He asked me for a clean thread of white cotton with which he threaded a needle produced from his bundle. He knotted the two ends of the thread together, turned the double thread around his fingers, and placed the needle in the life-line of the palm of his left hand. He then looked deeply into it.
By this time everyone in the camp knew something unusual was happening and all stopped working to crowd round the pair of us. Silently they watched Samutchoso. He stood gazing at his palm for about ten minutes and then in a voice we had not heard before, he began to speak to presences that only he could see, saying: ‘No, not you over there. Don't push so please. . . . Be so good as to make way for him that is behind you. . . . No not you either, but the next please. . . .' And so on and on until at last a deep ‘Ah!' came from him as if he had found in a great multitude the one he sought. Then he fell silent and appeared to be listening intently. Another quarter of an hour passed thus and then, like a man awaking, he rubbed his eyes, shook his head and seeing me again said slowly: ‘Yes! Master, it is as I thought, the spirits of the hills are very angry with you, so angry that if they had not known your intention in coming here was pure they would long since have killed you. They are angry because you have come here with blood on your hands. They are angry because you have not behaved like a leader of your men. You allowed men who are less than you to come into their presence before you did. You allowed them to trample all over the hills and drink of the water they provide for men and beasts without first saying their prayers and asking permission to do so. You should have come first with me and, as the leader, paid your respects to them. We should first have asked their permission and have made a sacrifice of food and said our prayers before taking of their waters. That is why they have broken your machines. And, Master, they have not done with you yet.'
He said all this so quietly without melodrama or any effort at effect that it was deeply impressive. I saw a look of consternation on the listening black faces.

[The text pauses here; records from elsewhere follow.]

Machine-learning estimates, not calculations

estimated HSE06 gives an extra Mn atom between lattice sites adjacent to a single Ta atom replacing Hf in monoclinic HfO2 (P21/c) (remark: shallow levels aren't counted) a transition level for -1/-2 relative to the VBM of 5.32 eV. estimated HSE06 gives Ga on O's site next to Li on Ge's site in rutile GeO2 (P42/mnm) (remark: shallow levels aren't counted) a -1/-2 ionization level above the VBM of 3.07 eV. surrogate HSE06 gives a complex of boron on the titanium site and zirconium replacing a strontium atom in tetragonal SrTiO3 (remark: shallow levels aren't counted) a ε(+1/0) referenced to the valence band edge of 3.31 eV. surrogate HSE06 predicts that a vacant Al site beside a vacant Al site in α-Al2O3 (remark: shallow levels aren't counted) has a -5/-6 ionization level above the VBM of 2.99 eV. ML-estimated HSE06 gives the Cr_i-Cr_i complex in alpha-Ge (remark: shallow levels aren't counted) a (+2/+1) level measured from the valence band maximum of 0.34 eV. ML-estimated HSE06 gives interstitial C in the first coordination shell of the F_O substitutional defect in MgO (Fm-3m) (remark: shallow levels aren't counted) a transition level above valence band (+2/+1) of 2.72 eV. ML-estimated HSE06 gives a complex of Ta substituting for In and interstitial Co in zinc-blende InP (F-43m) (remark: shallow levels aren't counted) a +3/+2 charge-state transition energy above the VBM of 0.51 eV. ML-predicted HSE06 gives an empty N lattice site paired with As at a site normally held by Si at nearest-neighbour distance in β-Si3N4 (remark: shallow levels aren't counted) a +2/0 charge-state transition energy above the VBM of 1.75 eV. surrogate HSE06 predicts that P on the Ga site paired with a vacancy on the O site in β-Ga2O3 (remark: shallow levels aren't counted) has a transition level above valence band (+2/0) of 3.49 eV. surrogate HSE06 gives the Al-on-Zn substitution adjacent to one Ta atom in place of a host Zn atom in wurtzite ZnO (remark: shallow levels aren't counted) an energy of the +3/+2 transition above the valence band top of 1.77 eV. ML-estimated HSE06 gives the F_C-Cl_i complex in 4H-SiC (remark: shallow levels aren't counted) a thermodynamic +2/+1 level above the valence band of 1.89 eV. estimated HSE06 predicts that As on Zr's site next to Ca on Hf's site in HfZrO4 (Pc) (an ordered alloy) (remark: shallow levels aren't counted) has an energy of the -1/-3 transition above the valence band top of 3.76 eV.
Estimated by a model fitted to DFT

- Si (silicon), defect pair of vanadium in an interstitial position and nitrogen in an interstitial position: ML-estimated HSE binding energy (positive if they attract) (N_i(-1) + vanadium_i(+1) → N_i–vanadium_i(0)) 2.29 eV
- α-Al2O3, 1NN complex of substitutional Ca on the Al site with the Si-on-O substitution: ML-HSE06 (remark: shallow levels aren't counted) energy of the +5/+3 transition above the valence band top 2.27 eV
- monoclinic ZrO2, single Be atom replacing Zr and Se on the O sublattice side by side: estimated HSE06 binding energy of the +2 complex 3.79 eV
- wurtzite GaN, interstitial Li directly beside Cl occupying one N site: ML-estimated HSE06 (remark: shallow levels aren't counted) ε(+3/+1) above the valence band maximum 2.51 eV
- o-HfO2 in Pca21, nearest-neighbor pair of a H atom at an interstitial site and Nb in place of one Hf atom: ML-HSE06 complex binding energy for total charge +1 0.11 eV
- zinc-blende GaSb, one O atom in place of a host Sb atom adjacent to a single Y atom replacing Ga: ML-estimated HSE06 stabilization energy of the pair in O_Sb(+1) + Y_Ga(0) → O_Sb–Y_Ga(+1) 0.96 eV
- 4H-SiC in P63mc, Pd_C substitution beside a Mg_Si substitution: ML-HSE06 equilibrium binding energy at mid-gap 1.95 eV
- c-BN, one Ba atom in place of a host B atom in the first coordination shell of a single Cl interstitial: ML-HSE06 (remark: shallow levels aren't counted) transition level above valence band (+1/0) 1.46 eV
- litharge-type SnO, +3 state of Co(i): ML-r2SCAN migration energy 1.11 eV
- bixbyite Sc2O3, Fe(i) with charge +2: surrogate r2SCAN long-range migration barrier 1.35 eV
- Hf0.5Zr0.5O2 in hafnia's polar orthorhombic form, with Hf and Zr in alternate (001) planes, Re on Hf's site next to Ta on Zr's site: ML-estimated HSE06 defect-pair binding energy for Re_Hf(-3) + Ta_Zr(0) → Re_Hf–Ta_Zr(-3) 0.49 eV
- wurtzite AlN, tin at an aluminum site next to tellurium in place of one nitrogen atom: ML-HSE06 binding energy with the Fermi level at the valence band's top -1.28 eV
- germanium, Si-on-Ge substitution directly beside a single Cr interstitial: surrogate HSE06 pair binding energy for a Fermi level at mid-gap 0.09 eV
- zinc-blende SiGe in F-43m, Sr on Ge's site next to interstitial C, an ordered alloy: ML-estimated HSE06 binding energy (attraction positive) for Sr_Ge(+1) + C_i(0) → Sr_Ge–C_i(+1) 1.3 eV
- diamond, single Te atom replacing C and B at a site normally held by C side by side: estimated HSE06 charge-conserving binding energy for B_C(-1) + Te_C(0) → B_C–Te_C(-1) 0.62 eV
- alpha-quartz SiO2 in P3221, S substituting for O directly beside Hf substituting for Si: ML-estimated HSE06 binding energy of the +4 complex 2.55 eV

Estimates for ideal, clean interfaces

[surrogate r2SCAN+rVV10] cobalt distannide (110)/titanium disilicide (001) [Cmcm]: separation work = 2.04 J/m^2
[surrogate r2SCAN+rVV10] Cccm SrGa2Te4(010) on P63mc ZnO(0001)A: separation work = 1.04 J/m^2
[surrogate r2SCAN+rVV10] tantalum monoboride (010)/Co2MnSn(100): separation work = 5.32 J/m^2
[surrogate r2SCAN+rVV10] ZrRh3(110)/niobium(110): separation work = 5.07 J/m^2
[surrogate r2SCAN+rVV10] silicon triboride (010)/chromium disilicide (10-10): separation work = 3.08 J/m^2
[surrogate r2SCAN+rVV10] NdMg2(111)/strontium selenide (100) (remark: this method failed a lab check: work of separation): separation work = 0.82 J/m^2
[surrogate r2SCAN+rVV10] cobalt monoboride (210)/MgMoN2(10-10) (remark: this method failed a lab check: work of separation): separation work = 2.01 J/m^2
[surrogate r2SCAN+rVV10] F-43m GaAs(111)B on F-43m AlAs(111)B: separation work = 1.58 J/m^2
[surrogate r2SCAN+rVV10] P6/mmm HfB2(11-20) on Pm-3m ZrIr3(110): separation work = 5.53 J/m^2
[surrogate r2SCAN+rVV10] KSmS2(0001)/CaZnF4(112): separation work = 0.31 J/m^2
[surrogate r2SCAN+rVV10] Fm-3m SrCl2(110) on Pnma Sr3GeO(100): separation work = 0.75 J/m^2
[surrogate r2SCAN+rVV10] ruthenium(0001)/cesium bromide (110) (remark: this method failed a lab check: work of separation): separation work = 0.63 J/m^2
[surrogate r2SCAN+rVV10] tungsten carbide (11-20)/zinc tin antimonide (110) (remark: this method failed a lab check: work of separation): separation work = 2.04 J/m^2
[surrogate r2SCAN+rVV10] YPt3(100)/iridium oxide (101): separation work = 3 J/m^2
[surrogate r2SCAN+rVV10] cobalt monogermanide (100)/strontium oxide (100) (remark: this method failed a lab check: work of separation): separation work = 1.21 J/m^2
[surrogate r2SCAN+rVV10] titanium aluminum carbide 312 (0001)/SrGeTeO6(11-20) (remark: this method failed a lab check: work of separation): separation work = 5.38 J/m^2
[surrogate r2SCAN+rVV10] Cmmm Nb5B6(010) on I4/mmm ZrAl3(101): separation work = 4.17 J/m^2
[surrogate r2SCAN+rVV10] Ta3B2(100)/platinum(100): separation work = 6.05 J/m^2
[surrogate r2SCAN+rVV10] Pbam Ru5Si3(110) on I4/mcm BaTe2(112) (remark: this method failed a lab check: work of separation): separation work = 1.97 J/m^2
[surrogate r2SCAN+rVV10] cadmium(0001)/titanium monosilicide (210) interface (remark: this method has passed no lab check, and failed one on pairs that react): ideal work of separation (W_sep) = 1.39 J/m^2
[surrogate r2SCAN+rVV10] LaMg3(110)/TiRe(110): separation work = 2.98 J/m^2
[surrogate r2SCAN+rVV10] ruthenium diboride (100)/HfRu(111): separation work = 5.03 J/m^2
[surrogate r2SCAN+rVV10] Fm-3m Ag(110) on P3221 SiO2(10-10) (remark: this method failed a lab check: work of separation): separation work = 1.43 J/m^2
[surrogate r2SCAN+rVV10] ruthenium aluminide (100)/lanthanum oxysulfide (0001) (remark: this method failed a lab check: work of separation): separation work = 1.89 J/m^2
Estimated by a model fitted to DFT

| crystal | theory | remark | work of separation [J/m²] |
|---|---|---|---|
| NiSi2(111)/IrSi(101) stack | estimated r2SCAN+rVV10 | - | 2.71 |
| P42/mnm MoO2(100) on P-421m AgYTe2(101) | estimated r2SCAN+rVV10 | this method failed a lab check: work of separation | 1.12 |
| WC(10-10)/NiSi(001) stack | estimated r2SCAN+rVV10 | - | 3.52 |
| YH2(111)/CoSn2(101) stack | estimated r2SCAN+rVV10 | - | 1.42 |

Machine-learning estimates, not calculations

Crystal & Theory & Remark & Ideal work of separation [J/m2] \\
\hline
silver thiophosphate (010) (Pmn2$_1$) deposited on yttrium oxyfluoride (0001) (R-3m) & surrogate r2SCAN+rVV10 & - & 0.38 \\
bismuth trifluoride (100) (Pnma) deposited on silver(III) oxide (110) (Fdd2) & surrogate r2SCAN+rVV10 & - & 0.81 \\
LaRu$_2$ (111) (Fd-3m) deposited on Ti$_2$GaN (0001) (P6$_3$/mmc) & surrogate r2SCAN+rVV10 & - & 3.06 \\
Ag$_3$Sn (100) (Pmmn) deposited on Hf$_3$Si$_2$ (111) (P4/mbm) & surrogate r2SCAN+rVV10 & - & 2.67 \\
SrSi$_6$N$_8$ (100) (Imm2) deposited on tin dioxide (100) (P4$_2$/mnm) & surrogate r2SCAN+rVV10 & - & 3.33 \\
Pm-3m KHgF3(100) on Pca21 ZrO2(100) & surrogate r2SCAN+rVV10 & - & 1.76 \\
Ce(111) on Sr-ended SrVO3(001) (cubic perovskite structure) & surrogate r2SCAN+rVV10 & this method has passed no lab check, and failed one on pairs that react & 1.53 \\
gold (001) on a calcium titanate (100) (orthorhombic perovskite structure) substrate & surrogate r2SCAN+rVV10 & this method failed a lab check: a work of adhesion's change between two substrates & 0.77 \\
I-42m Cu2ZnGeS4(001) on 4H SiC(11-20) & surrogate r2SCAN+rVV10 & - & 1.4 \\
Cu$_6$Sn$_5$ (001) (C2/c) deposited on zinc gallium selenide (100) (I-4) & surrogate r2SCAN+rVV10 & this method failed a lab check: work of separation & 0.66 \\
P42/mnm MgF2(100) on I-42d CdSnAs2(101) & surrogate r2SCAN+rVV10 & - & 0.29 \\
niobium (110) on a Si-terminated titanium silicon carbide (0001) (312 MAX structure) substrate & surrogate r2SCAN+rVV10 & this method has passed no lab check, and failed one on pairs that react & 4.74 \\
sodium arsenide (0001) (P6$_3$/mmc) deposited on titanium cobalt antimonide (110) (F-43m) & surrogate r2SCAN+rVV10 & - & 0.95 \\
TmAu (111) (Pm-3m) deposited on lithium arsenide (0001) (P6$_3$/mmc) & surrogate r2SCAN+rVV10 & this method failed a lab check: work of separation & 1.2 \\
niobium gallium carbide (10-10) (P6$_3$/mmc) deposited on cobalt disilicide (110) (Fm-3m) & surrogate r2SCAN+rVV10 & - & 2.34 \\
tantalum phosphide (101) (I4$_1$md) deposited on nickel antimonide (10-10) (P6$_3$/mmc) & surrogate r2SCAN+rVV10 & - & 1.58 \\
lead (100) (Fm-3m) deposited on AlInAs$_2$ (100) (P-4m2) [zincblende (110)] & surrogate r2SCAN+rVV10 & this method failed a lab check: work of separation & 0.7 \\
niobium (110) (Im-3m) deposited on thorium silicate (110) (I4$_1$/amd) & surrogate r2SCAN+rVV10 & this method failed a lab check: work of separation & 1.73 \\
argon (110) (Fm-3m) deposited on RbTmO$_2$ (10-14) (R-3m) & surrogate r2SCAN+rVV10 & - & 0.13 \\
calcium cyanamide (01-12) (R-3m) deposited on hafnium oxide (100) (P4$_2$/nmc) & surrogate r2SCAN+rVV10 & - & 2 \\
YNiBi (110) (F-43m) deposited on palladium sulfide (110) (P4$_2$/m) & surrogate r2SCAN+rVV10 & - & 1.95 \\
Fm-3m Co(110) on F-43m BAs(110) & surrogate r2SCAN+rVV10 & this method failed a lab check: work of separation & 3.26 \\
I4/mcm Hf2Ge(112) on Pnma Pd3B(010) & surrogate r2SCAN+rVV10 & - & 4.35 \\
hafnium carbide (100) (Fm-3m) deposited on Si$_2$CN$_4$ (100) (Aea2) & surrogate r2SCAN+rVV10 & this method failed a lab check: work of separation & 2.19 \\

Machine-learning estimates, not calculations

{"formula": "4H-SiC", "case": "Sc_Si–Cl_i pair", "xc": "ML-HSE06", "remark": "shallow levels aren't counted", "(0/2-) CTL above the VBM [eV]": 2.81}
{"formula": "monoclinic HfO2", "sg": "P21/c", "case": "Cd on Hf's site next to interstitial Ni", "xc": "ML-HSE06", "remark": "shallow levels aren't counted", "(0/-) CTL above the VBM [eV]": 2.76}
{"formula": "monoclinic ZrO2", "sg": "P2_1/c", "case": "B_Zr–Si_Zr pair", "xc": "surrogate HSE06", "remark": "shallow levels aren't counted", "(2+/+) CTL above the VBM [eV]": 0.58}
These calculated values have been blurred a little, so none is exact.

Density functional theory with approximate r²SCAN+rVV10 puts the unrelaxed work of adhesion for 1L GaS contacted by ZrTe2 at 0.0 J/m2.
Approximate DFT (r2SCAN) | CoTl on amorphous Al2O3 (remark: a learned potential made the glass) | unrelaxed W_sep | 0.6 J/m2
The approximate r²SCAN+rVV10 number for the unrelaxed work of adhesion of 1L ZrNCl contacted by VTe2 is about 0.04 J/m2.
Q: What is the approximate DFT (r2SCAN) unrelaxed W_sep for a MoNi gate on ZrO2 (remark: a learned potential made the glass)? A: 2.43 J/m2.
Question: For a crystalline Hf gate on HfO2 (remark: a learned potential made the glass), what is the unrelaxed W_sep in approximate DFT (r2SCAN)? Answer: 4.3 J/m2.
The predicted unrelaxed work of adhesion for 1L MoSi2N4 contacted by PtTe, using approximate r²SCAN+rVV10, is 0.3 J/m2.
Here the unrelaxed W_sep for an Al gate on SiO2 (remark: a learned potential made the glass) is given by approximate DFT (r2SCAN) as about 0.4 J/m2.
Within the approximate DFT (r2SCAN) approximation, the unrelaxed W_sep for Co3Ti on amorphous SiO2 (remark: a learned potential made the glass) takes the value 1.97 J/m2.
Note on crystalline Ir3Cu on amorphous HfO2 with 2 O/nm² between them (remark: a learned potential made the glass): unrelaxed W_sep with approximate DFT (r2SCAN) is about 1.9 J/m2.
Estimated by a model fitted to DFT

Task: estimate the ML-r²SCAN result for vacancy-assisted diffusion of substitutional arsenic on oxygen sites in bixbyite Y2O3 (1+ charge state).
Answer: migration barrier 2.11 eV

Task: estimate the ML-predicted r²SCAN result for interstitial boron diffusion in monoclinic ZrO2 (1+ charge state).
Answer: migration barrier 1.23 eV

Q: What does ML-HSE give for the barium–boron complex (Ba(Hf)–B(Hf)) in monoclinic HfO2?
A: The complex binding energy (> 0 is attractive) for neutral defects is 2.32 eV.

Q: What does ML-HSE give for the carbon–scandium complex (C(i)–Sc(C)) in 4H-SiC [P63mc] (remark: shallow levels aren't counted)?
A: The (+1/+2) defect level above the top of the valence band is 1.16 eV.

Task: estimate the ML-estimated HSE result for In on Ga's site next to interstitial Cl in β-Ga2O3 [C2/m] (remark: shallow levels aren't counted).
Answer: (0/+1) defect level above the top of the valence band 2.69 eV

Q: What does ML-predicted HSE give for the beryllium–silicon complex (Be(i)–Si(Al)) in theta-Al2O3 [C2/m]?
A: The complex binding energy (> 0 is attractive) for n-type limit, E_F = E_c is 0.99 eV.

Q: What does ML-estimated HSE give for Mg on Sc's site next to interstitial Mn in cubic Sc2O3 [Ia-3] (remark: shallow levels aren't counted)?
A: The (0/+1) defect level above the top of the valence band is 3.18 eV.

Task: estimate the surrogate HSE result for the manganese–tin complex (Mn(i)–Sn(Si)) in Si-I.
Answer: complex binding energy (> 0 is attractive) for (Sn(Si)–Mn(i))⁺¹ formed from Sn(Si)⁰ + Mn(i)⁺¹ 0.17 eV

Q: What does estimated HSE give for the tellurium–gallium complex (Te(Ge)–Ga(Ge)) in diamond-cubic Ge [Fd-3m]?
A: The complex binding energy (> 0 is attractive) for neutral defects is 1.58 eV.

Task: estimate the estimated HSE result for a lanthanum–aluminum divacancy (Vac(La)–Vac(Al)) in rhombohedral perovskite AlLaO3.
Answer: complex binding energy (> 0 is attractive) for n-type limit, E_F = E_c -1.35 eV

Q: What does ML-predicted HSE give for the magnesium–magnesium complex (Mg(Si)–Mg(Si)) in sinoite (Si2N2O)?
A: The complex binding energy (> 0 is attractive) for (Mg(Si)–Mg(Si))⁻⁴ formed from Mg(Si)⁻² + Mg(Si)⁻² is -2.31 eV.

Task: estimate the ML-predicted HSE result for Sr on Zr's site next to Ti on Hf's site in HfZrO4 [Pc] (an ordered alloy) (remark: shallow levels aren't counted).
Answer: (-3/-2) defect level above the top of the valence band 4.18 eV

Task: estimate the ML-HSE result for the yttrium–rhenium complex (Y(Al)–Re(Al)) in 2H-AlN.
Answer: complex binding energy (> 0 is attractive) for (Re(Al)–Y(Al))⁻¹ formed from Re(Al)⁻¹ + Y(Al)⁰ 0.32 eV

Q: What does surrogate HSE give for vacancy-assisted diffusion of substitutional silicon on cadmium sites in zinc blende CdTe (2- charge state)?
A: The migration barrier is 1.79 eV.

Task: estimate the ML-estimated HSE result for the yttrium–tungsten complex (Y(Ge)–W(Ge)) in alpha-quartz GeO2 [P3121].
Answer: complex binding energy (> 0 is attractive) for (W(Ge)–Y(Ge))⁰ formed from W(Ge)⁺¹ + Y(Ge)⁻¹ 1.18 eV

Q: What does surrogate HSE give for C on N's site next to Ca on Ga's site in wurtzite GaN [P63mc]?
A: The complex binding energy (> 0 is attractive) for neutral defects is 0.76 eV.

Machine-learning estimates, not calculations

Task: estimate the surrogate HSE06 result for the complex formed by C at the Al position and the Cu interstitial in corundum (Al2O3) (remark: shallow levels aren't counted).
Answer: transition level above valence band (+3/+2) 2.11 eV

Task: estimate the ML-HSE06 result for the complex formed by B at the Ga position and Te at the N position in GaN (remark: shallow levels aren't counted).
Answer: transition level above valence band (+2/+1) 0.35 eV

Task: estimate the ML-HSE06 result for the complex formed by Re at the Si position and the K interstitial in α-quartz SiO2 (remark: shallow levels aren't counted).
Answer: transition level above valence band (+2/+1) 3.17 eV

Q: What does estimated HSE06 give for the complex formed by Cl at the As position and W at the Ga position in GaAs (remark: shallow levels aren't counted)?
A: The transition level above valence band (+1/0) is 1.15 eV.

Rough figures, taken from calculations and perturbed at random

[approximate HSE] 4H-carborundum, nearest-neighbor V_Si–Al_Si pair (remark: Al_Si–v_Si(-1) can rearrange into a lower defect; Al_Si–v_Si can rearrange into a lower defect; v_Si can rearrange into a lower defect): binding energy (positive if they attract) (Al_Si(-1) + v_Si(0) → Al_Si–v_Si(-1)) = -0.03 eV
[approximate HSE] gallium(III) nitride, nearest-neighbor B_Ga–Al_Ga pair: binding energy (positive if they attract) (Fermi level at the conduction band's bottom) = -0.4 eV
[approximate HSE] orthorhombic hafnium dioxide (space group Pca21, #29), nearest-neighbor C_O–C_O pair (remark: the host may rearrange around C_O–C_O(+6); C_O–C_O(+6) may not be converged; a level of C_O–C_O may be missing): binding energy (positive if they attract) (C_O(+3) + C_O(+3) → C_O–C_O(+6)) = 1.84 eV
[approximate HSE] θ-aluminium oxide, nearest-neighbor N_O–N_O pair: binding energy (positive if they attract) (N_O(+1) + N_O(+1) → N_O–N_O(+2)) = 2.54 eV
[approximate HSE] α-quartz silicon dioxide (space group P3221, #154), nearest-neighbor N_O–C_O pair (remark: C_O–N_O(+3) may not be converged; the host may rearrange around C_O–N_O(+3)): binding energy (positive if they attract) (C_O(+2) + N_O(+1) → C_O–N_O(+3)) = 2.57 eV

Estimated by a model fitted to DFT

## CoSi(110) (P2₁3)/CoGa(110) (Pm3̄m)
surrogate r2SCAN+rVV10 results
work of separation (WoS): 2.91 J/m^2

## V₃B₄(001) (Immm)/HoRh(100) (Pm3̄m)
surrogate r2SCAN+rVV10 results
work of separation (WoS): 4.64 J/m^2

## CuAl(001) (C2/m)/Na(110) (Im3̄m)
surrogate r2SCAN+rVV10 results
work of separation (WoS): 1.4 J/m^2

## Fe(110) (Im3̄m)/TaIr₃(100) (Pm3̄m)
surrogate r2SCAN+rVV10 results
work of separation (WoS): 5.43 J/m^2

Surrogate-model predictions

According to estimated r²SCAN+rVV10, P63/mmc Ti(0001) on Fd-3m Pd13Te3(111) has a work per unit area to separate the interface into two free surfaces of 4.6 J/m².
At the estimated r²SCAN+rVV10 level, Pm-3m Ni3Si(111) on P63/mmc Sr(10-10) shows a work per unit area to separate the interface into two free surfaces of 2.3 J/m².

Surrogate-model predictions

Q: What does ML-HSE06 hybrid DFT give for a F–Cu defect pair (F_{i}–Cu_{C}) in 3C-silicon carbide [F-43m, cubic] (remark: shallow levels aren't counted)?
A: The (0/-1) charge transition level above the VBM is 1.19 eV.

Q: What does estimated HSE06 hybrid DFT give for a W–C defect pair (W_{Hf}–C_{O}) in monoclinic hafnia?
A: The association energy for C_{O}⁻² + W_{Hf}⁰ → (C_{O}-W_{Hf})⁻² (> 0 is attractive) is 0.7 eV.

Task: estimate the estimated r2SCAN meta-GGA result for C migration by the vacancy mechanism in Ni [Fm-3m] (fcc, on Ni's site, paired with a vacancy of Ni).
Answer: migration barrier 1.24 eV

Q: What does ML-predicted HSE06 hybrid DFT give for a F–Co defect pair (F_{i}–Co_{i}) in m-zirconium dioxide?
A: The association energy for Co_{i}⁺² + F_{i}⁰ → (Co_{i}-F_{i})⁺² (> 0 is attractive) is 0.75 eV.

Task: estimate the estimated HSE06 hybrid DFT result for a Cu–Cl defect pair (Cu_{Al}–Cl_{O}) in sapphire (aluminum oxide) (remark: shallow levels aren't counted).
Answer: (0/-1) charge transition level above the VBM 3.48 eV

Task: estimate the ML-r2SCAN meta-GGA result for interstitial Co diffusion in ordered zinc-blende Si0.5Ge0.5 (+2 charge state).
Answer: migration barrier 0.61 eV

Q: What does surrogate HSE06 hybrid DFT give for Se on O's site next to interstitial Li in rutile SnO2 [P42/mnm]?
A: The association energy for Fermi energy at the conduction band edge (> 0 is attractive) is 0.17 eV.

Q: What does ML-estimated HSE06 hybrid DFT give for a Zr–Cd defect pair (Zr_{In}–Cd_{In}) in InP (indium(III) phosphide)?
A: The association energy for Cd_{In}⁻¹ + Zr_{In}⁺¹ → (Cd_{In}-Zr_{In})⁰ (> 0 is attractive) is 0.32 eV.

Machine-learning estimates, not calculations

Task: estimate the ML-r2SCAN+rVV10 result for a film of TaN(10-10) (P-62m) on tetragonal Hf5Te4(100).
Answer: work of separation 1.82 J m⁻²

Task: estimate the ML-r2SCAN+rVV10 result for Y(0001) on top of WC-terminated W2C(110) (ζ-Fe2N type) (remark: this method has passed no lab check, and failed one on pairs that react).
Answer: work of separation 4.05 J m⁻²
Estimates for ideal, clean interfaces

Formula	Functional	Remark	Work of separation [J/m2]
Fm-3m CdF2(110) on P63/mmc BaAgP(10-10)	ML-predicted r2SCAN+rVV10	-	1.06
Ta$_{2}$Si(101) on PrSF(001)	ML-predicted r2SCAN+rVV10	this method failed a lab check: work of separation	1.66
I4/mcm Co2B(211) on P63/mcm Mn5Ge3(10-10)	ML-predicted r2SCAN+rVV10	-	3.35
R-3m Sb(01-15) on Fm-3m K2Pt(110)	ML-predicted r2SCAN+rVV10	this method failed a lab check: work of separation	0.88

Surrogate-model predictions

We ran ML-estimated r²SCAN+rVV10 on a film of cubic Ni₃Ge(111) on cubic carbon(111) (remark: this method failed a lab check: work of separation) and found that its W_sep is 5.53 J/m^2.
We ran ML-estimated r²SCAN+rVV10 on a film of cubic YbHg(100) on cubic titanium carbide (100) and found that its W_sep is 2.14 J/m^2.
Machine-learning estimates, not calculations

When diffusion of interstitial C in cubic ZnTe (space group F-43m) (zinc-blende, charge state -2) is calculated with ML-predicted r²SCAN, the migration barrier is 0.85 eV.
When diffusion of interstitial Ge in hexagonal BN (space group P63/mmc) (hexagonal, charge state -2) is calculated with ML-estimated HSE, the migration barrier is 0.67 eV.
We ran estimated r²SCAN on diffusion of interstitial S in cubic Cu2O (space group Pn-3m) (cuprite, charge state +2) and found that its migration barrier is 0.91 eV.
When Te migration by the vacancy mechanism in TaN (space group P-6m2) (WC-type, on Ta's site, paired with a vacancy of Ta) is calculated with surrogate r²SCAN, the migration barrier is 3.76 eV.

Surrogate-model predictions

Compound, Symmetry, System, Method, Migration barrier [eV]
SiC, P63mc, "Bi migration by the interstitial mechanism, 4H, charge +2", estimated HSE06 hybrid DFT, 2.63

‘What can I do to put it right?' I asked him.
He shook his grey head sadly saying: ‘I do not know. Truly I do not know. They are angry with me, too. You saw how they threw me out of the place of prayer? They tell me they would have killed me if I had tried again.'
And there for the moment I had to leave it. I got the camp busy preparing to run from the hills first thing in the morning. Our situation, from a practical point of view, was desperate. Our time was running out fast and in spite of Duncan's promising start at Muhembo I was not much nearer making the film I had contracted to make than when Spode left us. I had managed once, thanks to the steadfast support of Vyan and Ben, to lift the expedition out of one cycle of failure, but could I do it a second time? Again I would have to go a thousand miles and more into the civilized world beyond the desert and try to get Duncan's camera repaired. It was uncertain that I could get the spares, and Duncan thought even if I did the repair might take weeks. Could I count on everyone standing fast until I returned and once more taking up a task twice blighted by such abject failure? There in the silence of the impervious hills the answer seemed hopelessly problematical. And yet that was not what troubled me most. As the gloomy afternoon wore on I found myself worrying more and more about what Samutchoso had told me of the spirits. I felt I could not leave the situation as it was. That seemed even more important than my own success or failure. Something more was demanded of me, and towards sunset I walked away with a gun once more to the gap in the hills to consider this strange persistent feeling.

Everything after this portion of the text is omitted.